“Military life poses significant challenges to women in many ways. Yet most are proud of having served their country and feel their time in the military was an important part of their lives. And as women continue to break barriers by joining every area of the military—including combat units—military culture will shift from a male-dominated organization to an institution where women are fully accepted, treated as equals, and encouraged to excel.”
This book highlights major topics about women in the military. It starts with the history of women serving dating all the way back to the Civil War, despite not being an official part of the military until WWII and not being allowed to officially hold combat positions until 2016. From there it outlines the modern military experience for women, providing information on how to join up, what jobs are available, what to expect from military life, and ending with what life is like for a female veterans and the process of integrating back into civilian life.

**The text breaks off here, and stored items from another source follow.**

Machine-learning estimates, not calculations

Formula	Symmetry	System	Functional	Pair binding energy (energy cost of separating the pair) for (Ga_C–O_i)^{-} from Ga_C^{-} + O_i^{0} [eV]
4H-carborundum	P6_3mc	(O_i–Ga_C) defect complex	ML-estimated HSE06	0.24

Machine-learning estimates, not calculations

[ML-predicted r2SCAN+rVV10] P6/mmm ThNi2(0001) on Pm-3n Mo3Ge(100): work of interfacial separation = 4.9 J m-2
[ML-predicted r2SCAN+rVV10] Cr₃C(011) (Pnma) grown on HfSi₂(010) (Cmcm): work of interfacial separation = 4.27 J m-2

Surrogate-model predictions

estimated r²SCAN predicts that interstitial Ag diffusion in zinc-blende BAs (F-43m, No. 216) (neutral charge state) has a migration barrier of 1.04 eV.
surrogate HSE predicts that the Sn–Be complex (Sn_Si–Be_Si) in 4H-SiC (P6_3mc, No. 186) has a pairing energy (energy cost of separating the pair) for Fermi energy at mid-gap of 0.07 eV.
ML-predicted HSE gives the Sn–Br complex (Sn_La–Br_O) in hexagonal La2O3 a pairing energy (energy cost of separating the pair) for Br_O[−] + Sn_La[3−] → (Br_O-Sn_La)[4−] of 0.89 eV.
ML-predicted HSE gives the Zn–Sb complex (Zn_Si–Sb_Si) in Si-I a pairing energy (energy cost of separating the pair) for Sb_Si[+] + Zn_Si[2−] → (Sb_Si-Zn_Si)[−] of 1.2 eV.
Machine-learning estimates, not calculations

Hf0.5Zr0.5O2 in hafnia's polar orthorhombic form, with Hf and Zr in alternate (001) planes, Fe_int(+2) / surrogate r2SCAN / rate-limiting migration barrier 2.59 eV
SiC, vacancy-assisted Zr on C sites (with V_C) in charge state -1, 3C / surrogate r2SCAN / long-range migration barrier 5.31 eV
C (Fd-3m), Sc on interstitial sites carrying total charge +1, diamond-cubic / estimated r2SCAN / kinetic barrier to long-range diffusion 2.22 eV
ZrO2 (P42/nmc), C migration by the interstitial mechanism, tetragonal, charge +4 / estimated HSE06 / diffusion barrier 1.59 eV
AlN, interstitial Mn atom carrying total charge +3, wurtzite / ML-estimated r2SCAN / migration barrier 2.04 eV
Si3N4, mobile interstitial Ta with charge 0, β-phase / ML-estimated r2SCAN / diffusion barrier 1.04 eV
cuprite Cu2O, migration of the vanadium interstitial, q=+2 / ML-predicted DFT-r2SCAN / migration barrier 0.74 eV
bixbyite In2O3, vacancy-assisted Na on In sites (with V_In) [-5] / surrogate HSE06 / long-range migration barrier 1.91 eV
CaF2 (Fm-3m), interstitial Ga in the +1 charge state, fluorite-type / ML-estimated r2SCAN / diffusion barrier 1.11 eV
GaP (F-43m), platinum migration by the interstitial mechanism, zinc-blende, charge 0 / surrogate r2SCAN / migration barrier 0.66 eV
GeO2, +3 state of interstitial In, rutile / ML-predicted r2SCAN / migration barrier 0.59 eV
wurtzite ZnO, Ti interstitial with charge +4 / ML-r2SCAN / energy barrier for diffusion (excluding formation) 1.5 eV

Machine-learning estimates, not calculations

According to ML-HSE06, Al on Ga's site next to Hf on In's site in InGaZnO4 [P2/m] (an ordered alloy) has a binding energy of the complex (isolated defects minus complex) for (Al_Ga-Hf_In)⁺ formed from Al_Ga⁰ + Hf_In⁺ of 0.06 eV.
At the ML-predicted HSE06 level, Si on As's site next to Zn on Ga's site in CuAu-I ordered InGaAs2 [P-4m2] (an ordered alloy) (remark: shallow levels aren't counted) shows a (0/-) acceptor level below the conduction band of 0.5 eV.
According to estimated HSE06, the Ge–vacancy pair in C (carbon) [Fd-3m, cubic] has a binding energy of the complex (isolated defects minus complex) for (Ge_C-Va_C)⁻ formed from Ge_C⁰ + Va_C⁻ of 6.71 eV.
According to estimated HSE06, a pair made of a Sn atom occupying a Hf lattice site and a Ga atom occupying a Si lattice site in hafnon (hafnium orthosilicate) (remark: shallow levels aren't counted) has a (-/3-) transition level above the valence band of 5.58 eV.
According to ML-estimated HSE06, a pair made of a W atom occupying an Al lattice site and a Mg atom occupying an Al lattice site in θ-aluminium oxide has a binding energy of the complex (isolated defects minus complex) for (Mg_Al-W_Al)²⁻ formed from Mg_Al⁻ + W_Al⁻ of -0.38 eV.
According to surrogate r2SCAN, diffusion of the C_N-Va_N complex in β-silicon nitride (doubly positive) has a migration barrier of 4.02 eV.
At the ML-estimated HSE06 level, Be on Si's site next to Mo on C's site in 3C-SiC [F-43m] shows a binding energy of the complex (isolated defects minus complex) for neutral pair from neutral constituents of 5.55 eV.
At the estimated HSE06 level, a pair made of a Ca atom occupying a Ge lattice site and a C atom occupying a Ge lattice site in rutile germanium oxide [P42/mnm, tetragonal] (remark: shallow levels aren't counted) shows a (0/-) acceptor level above the valence band of 1.17 eV.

Surrogate-model predictions

crystal, theory, remark, work of separation [J/m²]
NiSb (0001) on CdCN2 (01-12), ML-estimated r2SCAN+rVV10, this method failed a lab check: work of separation, 1.62
TaB2 (10-11) on YZn (111), ML-estimated r2SCAN+rVV10, -, 2.84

The book highlights the stories of many female veterans ( both current and historical) as well as some still active in the military.
When I pulled this book out of my bag of library holds (Have you tried curbside pick-up at your local library? AMAZING!) I told myself I wasn’t going to review it. It was a thin volume with an audience of grades 9-12. That coupled with the somewhat niche topic, I figured the book might not appeal to a wide range of people. However, as I actually started reading the book, I reconsidered. First, I have no idea who might read this review. It could be a teacher, a counselor, someone raising young woman, or simply someone wanting a little more information about women in the military. Secondly, I was impressed with the information and the frankness with which it is presented. The author did not shy away from issues of sexism, discrimination, mental health, or sexual abuse and harassment. I found the material to be presented in a manner appropriate for the audience while not glossing over uncomfortable topics or sugarcoating them. My post title is pulled directly from a story told in the first 5 pages and I think perfectly exemplifies what that book is all about and the tone with which it’s addressed.
I am honestly surprised at how much I would recommend this book. Like I said, I definitely judged it by its cover initially. It’s a really great resource for getting the basic facts on life in the military from a female perspective, especially because it pulls a lot of the information directly from female veterans. It is definitely not the “definitive collection” since it is all of 100 pages, but it’s a good jumping off point.